That looks amazing! Let us know how it holds up in use!

McDing had several threads about using Behr on epoxy. I’ve used it a couple of times now on epoxy.
Give the epoxy fill coat a light sand with 150 grit (possibly 220 would be good enough) before applying the Behr acrylic exterior concrete/tile sealer.

Interesting ideas here, I’ve been researching skin on frame kayaks. Seems some people are glassing over aircraft dacron, some over polyester materials, etc

https://www.duckworksmagazine.com/07/howto/skin/index.htm

In the late 60s, my father and I bought a Trailcraft canoe kit that fiberglassed over the canvas skin on a wood frame. My father was the one who exposed me to Guillow’s paper/tissue over balsa frame airplane models when I was a boy — Sopwith Camel and Fokker Triplane were the two I remember.

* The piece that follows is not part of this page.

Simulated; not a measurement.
{"formula": "C9H14Cl3HgN", "space_group": "Ama2", "property": "effective masses", "method": {"name": "r²SCAN+rVV10 without spin–orbit coupling or phonons, as the bare bands' conductivity masses, averaged over each edge's carriers at 300 K", "program": "The DFT code and BoltzTraP2 26.3.1", "known_error": "In our tests against HSE06 with spin–orbit coupling, r²SCAN's mean masses were 8% off for the electrons of 12 semiconductors and 13% off for the holes of nine, which were mostly too light."}, "notes": ["A carrier's mass is the harmonic mean over directions.", "The distance to the next band is the least at one k-point, among the states within 0.1 eV of the edge.", "Coordinates of k are in the reciprocal axes of the conventional cell.", "The remaining notes are on the crystal's structure and ground state.", "The gap in r²SCAN+rVV10 is typically 20 to 30% too narrow, by our tests."], "structure": {"cell": {"a": 7.204, "b": 14.358, "c": 12.369}, "sites": [["N", "4b", 0.25, 0.1924, -0.0015], ["H", "4b", 0.25, 0.006, -0.001], ["H", "4b", 0.25, 0.1367, 0.3692], ["H", "4b", 0.25, 0.2432, 0.2133], ["H", "4b", 0.25, 0.3322, 0.9508], ["H", "4b", 0.25, 0.4017, 0.6563], ["H", "4b", 0.25, 0.4672, 0.8422], ["H", "8c", 0.0412, 0.3126, 0.4817], ["H", "8c", 0.0812, 0.1003, 0.9067], ["H", "8c", 0.0836, 0.2176, 0.8609], ["H", "8c", 0.1253, 0.3101, 0.072], ["Hg", "4b", 0.25, 0.0557, 0.6564], ["C", "4b", 0.25, 0.0128, 0.2726], ["C", "4b", 0.25, 0.0354, 0.0798], ["C", "4b", 0.25, 0.1085, 0.2878], ["C", "4b", 0.25, 0.1311, 0.0963], ["C", "4b", 0.25, 0.1688, 0.1996], ["C", "4b", 0.25, 0.2937, 0.0264], ["C", "4b", 0.25, 0.4764, 0.6686], ["C", "8c", 0.0799, 0.1727, 0.9319], ["Cl", "4a", 0, 0, 0.5167], ["Cl", "4b", 0.25, 0.2238, 0.6495], ["Cl", "4b", 0.25, 0.4323, 0.2902]], "relaxed_in": "r²SCAN+rVV10", "starting_structure": "a measured one from the Crystallography Open Database"}, "values": {"electron_mass_mₑ": 1.8, "electron_masses_by_direction_mₑ": {"along a": 1.1, "along b": 2.5, "along c": 2.9}, "electron_density_of_states_mass_mₑ": 1.6, "effective_density_of_conduction_states_at_300_K_per_cm3": 5.2e+19, "conduction_bottom_at": "Γ", "distance_to_the_next_conduction_band_eV": 0.3, "hole_mass_mₑ": 2.9, "hole_masses_by_direction_mₑ": {"along a": 1.1, "along b": 19, "along c": 26}, "hole_density_of_states_mass_mₑ": 3.9, "effective_density_of_valence_states_at_300_K_per_cm3": 2e+20, "valence_top_at": "zone-boundary point k = (0, 1, 0)", "distance_to_the_next_valence_band_eV": 0.12}, "ground_state": {"method": "r²SCAN+rVV10", "program": "dft", "energy_above_hull_meV_per_atom": 135, "magnetic_order": "none"}, "notes_on_the_results": {"notes": ["The remaining notes are on the crystal's structure and ground state.", "Its volume ends 5% smaller than in the measured structure from which it began. The calculation leaves out thermal and zero-point expansion."]}, "run_times": {"this_property": ["r²SCAN+rVV10 single point with band energies, 5 runs (56 atoms, 16 k-points): from 24 s (bands at 24 k-points) to 2.0 min (bands at 320 k-points) on 16 vCPUs (AMD EPYC), summing to 6.7 min.", "BoltzTraP2, band interpolation and Boltzmann transport (56 atoms, 8 bands, 270 irreducible k-points): 3 s on 4 vCPUs (AMD EPYC).", "Together these used 1.8 vCPU-hours."]}}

Since I’m planning to take a vacuum approach, there is concern about any of these in between materials being able to handle vacuum pressure without dimpling. I really think a hand layup is probably not optimal from a weight perspective and the fact that these boards will be much more sensitive to a solid bond between the glass and the filament.

Likely going to pre laminate a top and bottom sheet with a very thin layer of 2 oz innegra and then vacuum that upside down to both sides, before doing a final 6 oz layer bagged as well.

I have suspicion that wyve is doing hand layups in the videos and a seperate process in reality…I mean could be wrong but wouldn’t doubt it.